It must be so disappointing to be in the left faction of the Australian Labor Party.
First, its guy, the Prime Minister Anthony Albanese, is not being very left of anything. Second, a progressive agenda seems to have popped off the list of anything important. Third (wimps), members of the left faction aren’t criticising their guy, at least not in public.
For a team which loves pouring shit on everyone (OK, OK, that’s not exclusive to them), they are remarkably, silently, silent. They have given up their ability to critique their leader and surrendered that privilege to the Greens and to the Coalition. Honestly, it’s much better to do it from within because the target is less defensive then. I think.
Instead we have a cranky, controlling — and yes, conservative — prime minister who is not living up to the hopes and dreams of his constituents. He’s even made a few captain’s calls. That’s not very — ah — progressive.
Why does this matter for Labor in both the short term and the long term?
Young people are progressive. That might irritate their ageing parents and grandparents, but that’s just the way it is. And here’s the other thing. Young people aren’t ageing the way their parents and grandparents did. While Boomers, Gen X etc became more conservative the older they got, this lot aren’t doing that. If Labor wants to stay in power (which it barely is now because of the Senate), it needs to get a wriggle on in the progressive department.
Just ask the ANU’s Ian McAllister, one of the wranglers of the Australian Election Study, a national survey of political opinion conducted after each federal election. He explains it so clearly. The electorate is moving to the left. That’s the trend – and that’s driven by younger people moving to the left. Moving to the left and staying there. Those younger people are soon to be middle-aged (soz, it happens to the best of us and the rest of us).
But McAllister says they are staying in their (left) lane.
“Younger people are getting into their 30s and are not shifting through to the centre and the right. A lot of that is driven by less secure employment and housing. They can’t get their foot in the housing market,” McAllister says.
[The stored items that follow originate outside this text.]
"bond_order": 0.43, "charge": -0.69, "hydrogen_bonds_accepted": 0, "angle_from_the_leaving_atom": 180}]}, {"point": "saddle 2", "what": "Between the two ends of its descents, Si2–N5 breaks.", "unstable_mode_per_cm": "52i", "that_mode_mostly_changes": ["Si2–N5"], "free_energy_at_25_C_kJ_per_mol": {"ωB97M-V": 79.1, "PBE0-D3(BJ)": 76.8, "r²SCAN-D4": 70.6, "LC-ωPBE-D3(BJ)": 91.5, "ωB97M-V in C-PCM": 79.1}, "energy_without_thermal_terms_by_ωB97M-V_kJ_per_mol": 12.0, "centre": "Si2", "centre's_charge": 1.86, "centre's_neighbours": [{"atoms": "Si2–N5", "group": "NH(Si), which leaves", "length_ang": 3.264, "bond_order": 0.03, "charge": -1.28, "hydrogen_bonds_accepted": 1}, {"atoms": "Si2–N1", "group": "NH₂", "length_ang": 1.73, "bond_order": 0.75, "charge": -1.02, "hydrogen_bonds_accepted": 1, "angle_from_the_leaving_atom": 73}, {"atoms": "Si2–N3", "group": "NH₂", "length_ang": 1.708, "bond_order": 0.82, "charge": -1.05, "hydrogen_bonds_accepted": 0, "angle_from_the_leaving_atom": 83}, {"atoms": "Si2–N4", "group": "NH₂", "length_ang": 1.719, "bond_order": 0.78, "charge": -1.02, "hydrogen_bonds_accepted": 1, "angle_from_the_leaving_atom": 72}, {"atoms": "Si2–F10", "group": "F", "length_ang": 1.63, "bond_order": 0.6, "charge": -0.6, "hydrogen_bonds_accepted": 0, "angle_from_the_leaving_atom": 175}]}, {"point": "the products' complex", "molecules": "SiH₇N₃OF⁻ + SiH₂NF₃ + 2 H₂O", "free_energy_at_25_C_kJ_per_mol": {"ωB97M-V": 20.4, "PBE0-D3(BJ)": 21.8, "r²SCAN-D4": 7.8, "LC-ωPBE-D3(BJ)": 29.5, "ωB97M-V in C-PCM": 21.6}, "energy_without_thermal_terms_by_ωB97M-V_kJ_per_mol": -58.1, "centre": "Si2", "centre's_charge": 1.77, "centre's_neighbours": [{"atoms": "Si2–N5", "group": "NH₂(Si), which leaves", "length_ang": 3.736, "bond_order": 0, "charge": -1.08, "hydrogen_bonds_accepted": 1}, {"atoms": "Si2–N1", "group": "NH₂", "length_ang": 1.745, "bond_order": 0.77, "charge": -1.05, "hydrogen_bonds_accepted": 0}, {"atoms": "Si2–N3", "group": "NH₂", "length_ang": 1.767, "bond_order": 0.7, "charge": -1.03, "hydrogen_bonds_accepted": 1}, {"atoms": "Si2–N4", "group": "NH₃", "length_ang": 2.127, "bond_order": 0.32, "charge": -0.78, "hydrogen_bonds_accepted": 0}, {"atoms": "Si2–F10", "group": "F", "length_ang": 1.735, "bond_order": 0.47, "charge": -0.67, "hydrogen_bonds_accepted": 0}, {"atoms": "Si2–O12", "group": "O", "length_ang": 1.62, "bond_order": 0.88, "charge": -1.1, "hydrogen_bonds_accepted": 2}]}], "barrier": {"at_25_C_kJ_per_mol": {"ωB97M-V": 79.1, "PBE0-D3(BJ)": 76.8, "r²SCAN-D4": 70.6, "LC-ωPBE-D3(BJ)": 91.5, "ωB97M-V in C-PCM": 79.1}, "range_over_the_methods_kJ_per_mol": 20.9, "that_range_as_percent_of_ωB97M-V's_barrier": 26, "by_ωB97M-V_it_runs": "from the separate reactants to saddle 2", "its_parts_by_ωB97M-V_kJ_per_mol": {"energy_in_a_vacuum": -54.6, "the_continuum": 66.6, "zero_point_energy": 9.5, "thermal_enthalpy": -3.4, 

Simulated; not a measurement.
{"formula": "Mg30CoAlO32", "space_group": "P4/mmm", "property": "refractive index and optical absorption", "method": {"name": "r²SCAN+U by independent particles, moved to HSE06's gap, without excitons, local fields, phonons or spin–orbit coupling", "program": "dft", "known_error": "We have no test on magnets, and in our tests on 54 other crystals with direct gaps over 1.2 eV, it missed the refractive index measured below the gap by 3% on average."}, "notes": ["In a magnet one shift for all transitions is crude, and those within an ion's own shell, which colour many such crystals, are missing.", "The onsets share the error of HSE06's gap. In our tests on 44 magnetic insulators of 3d metals, HSE06 missed the measured gap, mostly an edge of absorption, by 0.7 eV on average, and was usually too wide.", "The remaining notes are on the crystal's structure and ground state.", "In our tests on oxides, the gap in r²SCAN with a U missed measured ones by 0.5 eV on average, and was about as often too wide as too narrow.", "r²SCAN+U can choose the wrong magnetic order, or give one to a crystal that really has none."], "caution": "The crystal's structure or ground state is in some doubt; see the notes after the results.", "structure": {"cell": {"a": 8.399, "c": 8.409}, "sites": [["Mg", "1a", 0, 0, 0], ["Mg", "1b", 0, 0, 0.5], ["Mg", "2e", 0, 0.5, 0.5], ["Mg", "2f", 0, 0.5, 0], ["Mg", "4j", 0.2521, 0.2521, 0], ["Mg", "4k", 0.2499, 0.2499, 0.5], ["Mg", "8s", 0.2503, 0, 0.2488], ["Mg", "8t", 0.2518, 0.5, 0.2463], ["Co", "1c", 0.5, 0.5, 0], ["Al", "1d", 0.5, 0.5, 0.5], ["O", "2g", 0, 0, 0.2515], ["O", "2h", 0.5, 0.5, 0.2773], ["O", "4i", 0, 0.5, 0.2542], ["O", "4l", 0.2489, 0, 0], ["O", "4m", 0.2516, 0, 0.5], ["O", "4n", 0.2399, 0.5, 0], ["O", "4o", 0.2621, 0.5, 0.5], ["O", "8r", 0.2506, 0.2506, 0.2506]], "relaxed_in": "r²SCAN+U (U = 2.3 eV on Co)", "starting_structure": "a calculated one from the Materials Project"}, "values": {"refractive_index_at_long_wavelengths": 1.72, "electronic_permittivity": 2.97, "refractive_index_at_589_nm": 1.74, "birefringence_at_long_wavelengths": 0.001, "birefringence_at_589_nm": 0.001, "abbe_number": null, "onset_of_direct_absorption_at_1_per_μm_eV": 5.91, "onset_above_band_gap_eV": 3.28, "onset_of_direct_absorption_at_10_per_μm_eV": 6.37, "direct_absorption_at_589_nm_per_μm": 0, "efficiency_of_an_ideal_solar_cell_0.5_μm_thick_by_direct_absorption_percent": 0.0}, "ground_state": {"method": "r²SCAN+U", "program": "dft", "energy_above_hull_meV_per_atom": 27, "magnetic_order": "ferromagnetic", "kind_of_order_is_decided_in_this_method": false}, "notes_on_the_results": {"notes": ["Every transition is moved up by 0.39 eV, which makes the least direct gap 2.65 eV, as in HSE06. That is also its band gap, to within 0.02 eV. The calculated cell is nearly 32 copies of a smaller one, whose bands it folds together, so the least direct gap here may be an indirect gap of that smaller cell.", "The transition across r²SCAN+U's least direct gap, at Γ in this cell's folded zone, is forbidden or nearly so: its Kane energy 2|p|²/m is under 0.01 eV. No transition at that point up to 3.0 eV higher has a mean Kane energy of 1 eV.", "Direct absorption that is under 1 per μm, but can still matter in a thick piece, begins at the least direct gap of 2.65 eV.", "The polarisations' onsets lie close together: their spread, from where one reaches 1 per μm to where all do, is 0.05 eV.", "The mean index rises by 0.0131 from 656 to 486 nm, for an Abbe number of 56.9, which doesn't count, since the crystal absorbs at or near those wavelengths.", "Sunlight (AM1.5G) offers 4.7 mA/cm² above the band gap of 2.63 eV, of which a film 500 nm thick on a mirror, with no reflection at its front, absorbs 0.0. With only the radiative loss of a perfect absorber with that gap, a film's efficiency would be 0.0%.", "The remaining notes are on the crystal's structure and ground state.", "The lowest calculated mixture of competing phases rests on the fitted energy of Co, with which that metal's compounds are usually off by 0.1 eV for each of its atoms, and seldom by over 0.3. Alloys and other metal-rich compounds of Co are left out in r²SCAN+U, and one of them might lower the mixture.", "The magnetic order is undecided, since the lowest states are too close to rank with confidence. The spins lie 8.4 Å or more apart and hardly couple, so they would be paramagnetic at all but the lowest temperatures."]}, "run_times": {"this_property": ["HSE06 single point with band energies (64 atoms, 8 k-points, bands at 4 k-points, spin-polarised): 47 s on 32 vCPUs (AMD EPYC).", "PBEsol+U single point (64 atoms, 4 k-points, spin-polarised): 34 s on 4 vCPUs (AMD EPYC 7R43).", "HSE06 single point (64 atoms, 8 k-points, spin-polarised): 45 s on 16 vCPUs (AMD EPYC).", "r²SCAN+U single point with independent-particle optics (64 atoms, 128 k-points, 410 bands, k·p interpolation between the k-points, spin-polarised): 4.9 min on 16 vCPUs (Intel Xeon).", "r²SCAN+U single point with independent-particle optics (64 atoms, 128 k-points, 1 k-point for the optics, 87 empty bands, spin-polarised): 3.5 min on 16 vCPUs (Intel Xeon).", "Together these used 2.9 vCPU-hours."]}}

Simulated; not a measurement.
{"formula": "NaBaEuSi3O9", "space_group": "P2_12_12_1", "property": "orbital make-up of the electronic states", "method": {"name": "r²SCAN, with Löwdin's projections of the states", "program": "our DFT code", "known_error": "In our tests on 61 crystals, our DFT code and VASP agreed within 0.05 eV on a centre and 1 point on a share nine times in ten, but another choice of orbitals often changes a share by 10 to 60% of itself, and typically moves a centre by 0.1 eV, or by 0.3 for an early metal's d and 0.7 for a metal's p."}, "notes": ["Our DFT code projects the states on free atoms' orbitals, made orthogonal by Löwdin's method, and our own script averages over energy, so counts and shares are approximate.", "A shell's centre is the mean energy of the middle 80% of its filled states, over all its element's atoms, and its marks are the means around their 10% and 90% points. Its count includes its share of the bonds, so a formally empty shell has one too.", "What a shell has below the lowest energy that is counted, as in the 2s bands of N, O and F, is left out, so its count can be short.", "Energies are from the valence-band top, and states are counted down to −12 eV, or −17 for Ba 5p. A shell may have gaps between its marks, so its centre is a mean and needn't be a level. Weight in a distant band can pull a mark far out, and the centre too.", "The shares of the highest filled and the lowest empty state are means over any states that are degenerate with them. Those within 0.3 eV can differ, since a flatter band nearby can outweigh that state.", "The rest of the states lies in shells that aren't named, such as most elements' outer s, or in no orbital, as between the atoms. Most metals' empty p shells aren't projected on, so their neighbours' counts and shares take in part of that weight.", "The empty d shell of Ba is projected on for the shares, and not for the counts.", "The d shells of Ba and Eu are wide enough to take in part of the neighbours' states, so their weight in the filled states can be too high.", "These states are calculated without spin–orbit coupling, which would split Ba 5p and Eu 4f.", "The remaining notes are on the crystal's structure and ground state.", "r²SCAN puts Eu's filled 4f levels too high, which narrows the gap of a compound of divalent Eu or closes it, and its volume can be 5% too small. It also binds trivalent Eu too weakly, by about 0.6 eV for each Eu atom beyond its usual error, in our test against measurement.", "Beside the open 4f shell of trivalent Ce, Eu or Yb, the gap in r²SCAN usually opens at the 4f levels, and was 4 to 8 times too narrow in our tests on five oxides.", "r²SCAN can choose the wrong magnetic order, or give one to a crystal that really has none."], "caution": "The crystal's structure or ground state is in some doubt; see the notes after the results.", "structure": {"cell": {"a": 5.662, "b": 11.47, "c": 12.515}, "sites": [["Na", "4a", 0.0684, 0.2146, 0.1072], ["Ba", "4a", 0.1028, 0.8832, 0.0811], ["Eu", "4a", 0.1147, 0.5301, 0.1388], ["Si", "4a", 0.0963, 0.1506, 0.8588], ["Si", "4a", 0.1025, 0.8022, 0.812], ["Si", "4a", 0.1018, 0.412, 0.8776], ["O", "4a", 0.0129, 0.5039, 0.964], ["O", "4a", 0.0347, 0.5571, 0.5679], ["O", "4a", 0.0878, 0.6786, 0.7424], ["O", "4a", 0.1051, 0.9024, 0.7158], ["O", "4a", 0.1099, 0.2768, 0.9275], ["O", "4a", 0.1285, 0.3126, 0.6143], ["O", "4a", 0.1399, 0.8771, 0.3184], ["O", "4a", 0.1488, 0.5609, 0.3216], ["O", "4a", 0.156, 0.1859, 0.377]], "relaxed_in": "r²SCAN", "starting_structure": "a measured one from the Crystallography Open Database"}, "values": {"filled_shells": {"Ba 5p": {"electrons_per_atom": 5.9, "centre_eV": -10.3, "lower_mark_eV": -10.4, "upper_mark_eV": -9.3}, "Eu 5d": {"electrons_per_atom": 1.1, "centre_eV": -3.05, "lower_mark_eV": -5.2, "upper_mark_eV": -1.4}, "Eu 4f": {"electrons_per_atom": 6.2, "centre_eV": -0.79, "lower_mark_eV": -1.7, "upper_mark_eV": -0.1}, "Si 3p": {"electrons_per_atom": 0.9, "centre_eV": -4.48, "lower_mark_eV": -6.9, "upper_mark_eV": -2.1}, "O 2p": {"electrons_per_atom": 5.1, "centre_eV": -2.69, "lower_mark_eV": -5.9, "upper_mark_eV": -1.0}}, "shares_within_0.3_eV_of_the_valence_band_top_percent": {"Eu 4f": 74, "O 2p": 23, "the rest": 2}, "shares_within_0.3_eV_of_the_conduction_band_bottom_percent": {"Eu 4f": 86, "O 2p": 11, "the rest": 2}, "shares_of_the_highest_filled_state_percent": {"Eu 4f": 62, "O 2p": 35, "the rest": 2}, "shares_of_the_lowest_empty_state_percent": {"Eu 4f": 87, "O 2p": 10, "Si 3p": 1, "the rest": 2}, "other_spins_edge_below_the_valence_band_top_eV": 0.58, "other_spins_edge_above_the_conduction_band_bottom_eV": 3.78, "top_and_bottom_have_opposite_spins": false}, "ground_state": {"method": "r²SCAN", "program": "our DFT code", "energy_above_hull_meV_per_atom": 0, "magnetic_order": "ferromagnetic", "kind_of_order_is_decided_in_this_method": false}, "notes_on_the_results": {"notes": ["The highest energy at which Ba 5p holds most of the states is −10.14 eV, and the next band begins 2.40 eV above that.", "The remaining notes are on the crystal's structure and ground state.", "Its Eu has a moment of about 6 μB, which marks it as trivalent, or nearly so. The real trivalent ion has no moment in its ground state, since its orbital moment, which is left out here, cancels its spin. r²SCAN also puts its one empty majority-spin 4f level at or just above the Fermi level, which closes any real gap or makes it far too narrow.", "The magnetic order is undecided, since the lowest states are too close to rank with confidence."]}, "run_times": {"this_property": ["Our DFT code, r²SCAN single point with density of states, 2 runs (60 atoms, 45 k-points, 250-point k-mesh for the density of states, spin-polarised): 19 min each on 16 vCPUs (AMD EPYC).", "Of these, the runs added for the analysis of the shells (methods run: r²SCAN) used 5.0 vCPU-hours.", "Of these, the runs added for the analysis of the band edges (methods run: r²SCAN) used 5.0 vCPU-hours.", "A calculation may also rest on runs that weren't added for it."]}}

So it’s hard to nail exactly which of these is the most irritating area of a lack of action, but let me give you a shortlist – feel free to add anything I’ve missed. Also I can’t expand everything because apparently I have word limits. And sure, the list’s order will vary depending on who you are but let’s start here:
- Negative gearing, capital gains tax, housing and the whole damn mess
- Gambling
- Taxing gas exports
- AUKUS
- Census
I’d like to think I’d have been a good landlady, but considering it takes me a year to get a bung stovetop fixed in my own house, I’m not all that confident. While I’m constantly getting emails from people who tell me they are outstanding landlords, I’m sure they could still be outstanding without negative gearing (or at least not to the extent it currently exists). Let me point out that people who have investment properties still have their investments and they will still make money – just not at the expense of first home buyers. I asked Hal Pawson, professor of housing research and policy at UNSW’s City Futures Research Centre, if changes to negative gearing would make housing more affordable. Prices wouldn’t shift much, he says, but there would be a progressive, cumulative impact on the housing market over time because it would reduce the advantage investors have at auction.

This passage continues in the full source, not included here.